== PAGE EXCERPT ==

Today is Thanksgiving Day here in Canada. This year has been a rough one for me. I don’t really feel like being thankful right now, so it is all the more important I do my yearly exercise of “counting my blessings”.
I am thankful:
- For having been offered work at the moment when I most needed it. Without it, we would have been in serious financial trouble. I’m thankful, too, to have had the freedom of refusing to take more work when I felt I was burning-out;
- For my husband getting a job in his field after four years of doing odd jobs. It’s a temporary job, but I hope that’ll help him reintegrate the industry;
- To have found a way to rewrite and edit my novel, despite my recent lack of time and energy to actually do it;
- To have had the perseverance to post blog articles almost weekly – that’s the same stubborn perseverance that made me burn-out instead of “taking it easy for a while”, but hey, nobody can have everything;
- For my NaNoWriMo community, that has become a year-round writing community. The members are fun and supportive and I love them all;
- To have learned how to knit: it helped a lot to get my mind off things when I started my burn-out leave and improve my mood – plus now I have stylish hand-knitted mittens that fit perfectly;
- For my daughter, my little hyperactive and hypersociable princess, becoming more independent every day;
- To have had the means of taking a creative writing course, which I am loving so far;
- To have had to opportunity to beta-read Marnie Shaw and the Mystery of Yapton Farm; it was an interesting experience and I think the book has great potential.
Everything considered I guess my year wasn’t that bad. Of course, that doesn’t change the fact that I’m currently burned-out, but it helps put things into perspective. In a year, that will only be a small bump in the road… not to mention that it might help me find a more sustainable solution.
Happy Thanksgiving to all Canadians!

===

ABOUT THIS TASK:
Using the Thanksgiving blog post above, decide whether each statement agrees with it. Answer yes or no for each, and quote the exact words that settle it.
(a) The husband's new job is a permanent one.
(b) The writer's NaNoWriMo community is now active as a writing community all year.
(c) The writer has not enjoyed the creative writing course up to now.

== EXTRACTED DATA ==

BaPtIn2 (Cmcm) / PET-OMat-S (machine-learned potential) / cell volume per atom 28 Å^3/atom
Fe4Ge (I4/m), (110) surface, 13.1 Å film / HSE12s (remark: doubtful) / electron work function 3.8 eV
Rb2CuF5 (P4/mmm), neutral Cu interstitial, 32-atom cell / LC-ωPBE / theoretical energy separation between the highest filled and lowest empty states 7.847 eV / net spin magnetic moment per cell 1 μ_B / maximum local spin moment 1.291 μ_B
monoclinic Ge₂Bi₂Se₅ (Cm, monoclinic), (010)-oriented surface, 8.6 Å film / TM (remark: doubtful: it includes the strain energy of another functional's geometry) / E_surf 0.3 J m-2
hexagonal HfNi₃Ge₂ (P6₃/mmc, hexagonal) / rVV10 / density of states within about 0.4 eV of the Fermi energy 0.572 states/eV per atom
tetragonal Rh₃Cu (I4/mmm, tetragonal), (100)-oriented surface, 7.5 Å film / r2SCAN meta-GGA / theoretical band-gap energy 0.0 eV
Ru2Rh3Co5 (P3m1), Fe substituting for Co (site 5 of 5), 20% Fe / r2SCAN meta-GGA / cell parameter a 2.643 angstrom / c 20.80 angstrom / average nearest-neighbor distance at the 12-coordinate dopant site 2.636 angstrom / relative change in volume per atom 0.964 %
Ti3InAl2 (P4/mmm), (101) surface, 8.4 Å film / r2SCAN meta-GGA / density of states within about 0.2 eV of the Fermi energy 0.991 states/eV per atom
Sn5GeSi6N16 (P1) / HSE06 hybrid DFT / cell volume per atom 13 Å^3/atom
rhombohedral Na₂PbGeCl₆ (R3, rhombohedral) / vdW-DF3-opt2 / E_f -1.5 eV per atom
MgCd3SeTe3 (P3m1), (11-20) surface, 11.3 Å film / GGA-PBEsol / VBM depth below vacuum 5.5 eV
monoclinic Y₄N₂STe₂ (C2/m, monoclinic) / r2SCAN+D3(BJ) / electron effective mass 0.63 m0
Cs2CaClI3 (Immm), (010) surface, 12.1 Å film / HISS / VBM depth below vacuum 6.6 eV
Pd2AuAgSn4 (P-3m1), (11-20) surface, 10.4 Å film / r2SCAN meta-GGA / electron work function 4.4 eV
orthorhombic Ti₃NSe (Cmcm, orthorhombic), tellurium at the selenium position (Te_Se), 1 in 6 / PET-OMat-S (machine-learned potential) / substitution energy E_sub 1.4 eV
trigonal Zr₃Cu₄Ge₂ (P31m, trigonal), lithium at the copper position (Li_Cu) (9-fold site), 1 in 12 / r2SCAN meta-GGA / density of states within about 0.4 eV of the Fermi energy 0.368 states/eV per atom
tetragonal Mg₂HgZnS₄ (I-42m, tetragonal), (100)-oriented surface, 8.5 Å film / HSE06 hybrid DFT / theoretical band-gap energy 2.7 eV
trigonal trisodium bismuthide (P-3c1, trigonal), (10-10)-oriented surface, 13.5 Å film / HSE06 hybrid DFT / theoretical Eg^dir 0.282 eV; vs measured: Na3Bi (P63/mmc): band gap = 0.36 eV (film, 1 layer, 5 K, scanning tunnelling spectroscopy)
orthorhombic Sr₂MgAg₃Bi₄ (C222, orthorhombic) / HSE06 hybrid DFT / density of states within about 0.4 eV of the Fermi energy 0.120 states/eV per atom
monoclinic Hf₄S₅Te₃ (Pm, monoclinic), neutral native hafnium interstitial (Hfᵢ), 24-atom cell, from the pure elements / DFT-LDA (remark: doubtful: it includes the strain energy of another functional's geometry) / energy of formation -1.1 eV
cubic VAl₁₂ (Im-3, cubic), mercury at the aluminum position (Hg_Al), 1 in 24 / HSE06 hybrid DFT / density of states within about 0.4 eV of the Fermi energy 0.426 states/eV per atom
tetragonal Cs₂PbCrCl₆ (I4/m, tetragonal), antimony at the lead position (Sb_Pb), 1 in 4 / r2SCAN meta-GGA / density of states within about 0.4 eV of the Fermi energy 0.162 states/eV per atom / spin polarisation near the Fermi level 99.96 % / net spin magnetic moment per cell 17 μ_B / maximum local spin moment 3.811 μ_B
ZrVCu2Ge4 (P4mm), Ga substituting for Ge (next to 4 Cu and 4 V), 1 in 16 / DFT-LDA / density of states within about 0.4 eV of the Fermi energy 0.366 states/eV per atom
hexagonal Sr₃PdSn₃Bi₂ (P-62m, hexagonal), (10-10)-oriented surface, 14.1 Å film / r2SCAN+SOC (remark: doubtful: it includes the strain energy of another functional's geometry) / E_surf 0.4 J m-2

===

THE COMPLETED TASK:
(a) No: "It’s a temporary job"
(b) Yes: "has become a year-round writing community"
(c) No: "which I am loving so far"